[sc34wg3] Editorial structure of N0396

Martin Bryan sc34wg3@isotopicmaps.org
Tue, 22 Apr 2003 14:41:37 +0100


Patrick wrote

> On a more technical issue, you might want to note that definition of
> String in the SAM:
>
> > String
> >
> >     Strings are sequences of abstract Unicode characters conforming to
> >     Unicode Normalization Form C [unicode]
> >     <http://www.isotopicmaps.org/sam/sam-model/#unicode>
> >
>
> While following the W3C for XML 1.1 (see details at:
> http://www.w3.org/TR/charmod/) does exclude (unless this is one of those
> optional things) other normalization forms that may be required in
> non-Web based topic map contexts. This may be of particular significance
> for systems using Chinese/Japanese texts in non-web based topic maps.

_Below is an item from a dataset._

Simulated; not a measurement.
{"formula": "Sc3ZrIr4", "space_group": "R-3m", "property": "optical response and colour of a metal", "method": {"name": "r²SCAN", "program": "dft", "known_error": "In our tests on 21 metals, its reflectance near 633 nm missed the measured one by 4 percentage points in the median, but by 19 to 28 in copper, TiN and AuAl₂, and in an earlier test by 38 in VN."}, "notes": ["The spectrum is that of independent particles, without local fields or spin–orbit coupling. The free electrons' damping isn't calculated, but taken as 0.1 eV. The transitions between bands are smeared by 0.1 eV, and their lifetimes, which would smooth peaks and dips, are left out.", "A reflectance is a flat surface's at normal incidence, and the colour is that of its mirror reflection in daylight. They and ε are means over polarisations. The film is free-standing and has that mean ε, and the sunlight is AM1.5G. The sphere is far smaller than the wavelength, and a value for a range is a mean over photon energy. The dip is the lowest clear local minimum from 390 to 750 nm, and its place is only rough.", "These are the figures of the magnetic order that is given, and can change much with that order. The plasma energy and colour can be far off if the moments are false.", "The lowest plasmon is taken as the first energy at which ε₁ rises through zero with an ε₂ under 2, or under 5 if that zero is sharp. The strongest peak of energy loss can lie far higher. Over 8 eV ε₁ often grazes zero, so the plasmon can be many eV wide, and another zero could have counted. Its energy hasn't been tested against measurement."], "caution": "The crystal's structure or ground state is in some doubt; see the notes after the results.", "values": {"unscreened_plasma_energy_of_free_electrons_eV": 5.05, "least_unscreened_plasma_energy_over_polarisations_eV": 5.0, "polarisation_of_plasmon_and_onset": "none, as they are those of the mean ε", "lowest_plasmon_eV": 12.83, "interband_onset_eV": null, "reflectance_percent": {"450 nm": 34, "550 nm": 44, "633 nm": 57, "650 nm": 59}, "permittivity_at_633_nm": {"ε1": -5.7, "ε2": 13}, "dip_in_reflectance": {"wavelength_nm": 430, "reflectance_percent": 33}, "interband_ε2": {"0.5 eV": 64, "0.75 eV": 38, "1 eV": 26, "1.25 eV": 27, "1.5 eV": 25, "2 eV": 12, "3 eV": 8.4, "5 eV": 17}, "plasmonic_quality_−ε1/ε2_at_633_nm": 0.44, "colour_CIELAB": {"L*": 73, "a*": 8, "b*": 14, "C*": 16}, "sunlight_absorbed_by_an_opaque_piece_percent": 42, "daylight_through_a_10_nm_film_percent": 40, "width_of_hyperbolic_range_eV": 0.0, "absorption_of_a_small_sphere_in_water_um2_per_um3": {"400 to 700 nm": 19, "700 to 1350 nm": 5.4}, "mean_interband_ε2_from_800_to_2500_nm": 33}, "structure": {"cell": {"a": 4.583, "c": 22.445}, "sites": [["Sc", "3a", 0, 0, 0], ["Sc", "6c", 0, 0, 0.252], ["Zr", "3b", 0, 0, 0.5], ["Ir", "6c", 0, 0, 0.1259], ["Ir", "6c", 0, 0, 0.3759]], "relaxed_in": "r²SCAN", "starting_structure": "a calculated one from the Alexandria database"}, "ground_state": {"method": "r²SCAN", "program": "dft", "energy_above_hull_meV_per_atom": 27, "magnetic_order": "ferromagnetic", "kind_of_order_is_decided_in_this_method": false}, "notes_on_the_results": {"notes": ["The free electrons' plasma energy is 5.05 eV (5.1 across c and 5.0 along c). The mean ε₁ first rises through zero at 2.32 eV, but with an ε₂ of 9.0 that is too damped to count as a plasmon. The lowest zero that is sharp, or has little loss, is the plasmon at 12.83 eV.", "Up to 8 eV, the mean ε₂ of the transitions between bands has a local peak of 22 at 4.5 eV. It is already over 1 at 0.3 eV, the lowest energy that is looked at, so no onset is given. A clear window, in which it stays under 1 just above the plasmon, is looked for only where the plasmon lies under 5 eV.", "Between 0.5 and 5 eV, a small sphere of it in water absorbs with its most prominent peak at 2.28 eV, where its cross-section for each volume is 24 μm² per μm³ and ε is −0.67 + 9.2i. By 5 eV that cross-section has risen further, to 31. The sphere's plasmon needs ε₁ near −3.5 and a small ε₂.", "The remaining notes are on the crystal's structure and ground state.", "The magnetic order is undecided, since the lowest states are too close to rank with confidence. DFT often gives a metal weak moments that the real one lacks, so this one's may not be real."]}, "run_times": {"this_property": ["r²SCAN single point with independent-particle optics (8 atoms, 864 k-points, 140 bands, k·p interpolation between the k-points, spin-polarised): 89 s on 16 vCPUs (AMD EPYC)."]}}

Coming from someone who I seem to remember criticised me for suggesting that
something other than the concrete abstract syntax should be applicable in
SGML I find this somewhat rich ;-)

W3C have, after much arguing and many years of wrangling, finally got around
to agreeing a single prefered normalization form for Unicode within XML
documents and Patrick wants us to allow topic map users to be able to adopt
an alternative normalization scheme!!! This is supposed to make integration
of topic maps easier in some way. Two topic maps, using different encodings,
both in XTM cannot be merged safely if they adopt different normalization
methods.

Having said that, I do believe that this statement should not be part of the
SAM model, but should be part of the XTM serialization of the model. As HyTM
is based on SGML rather than XML we can expect user-defined character sets
to be defined as part of HyTM. We can, of course, agree to differ as to
whether or not topic maps based on different character sets need to be
normalized to conform to Form C before being interchanged/merged. This
subject should be added to one of the discussion lists for London, but I'd
hate to suggest which one.

Martin Bryan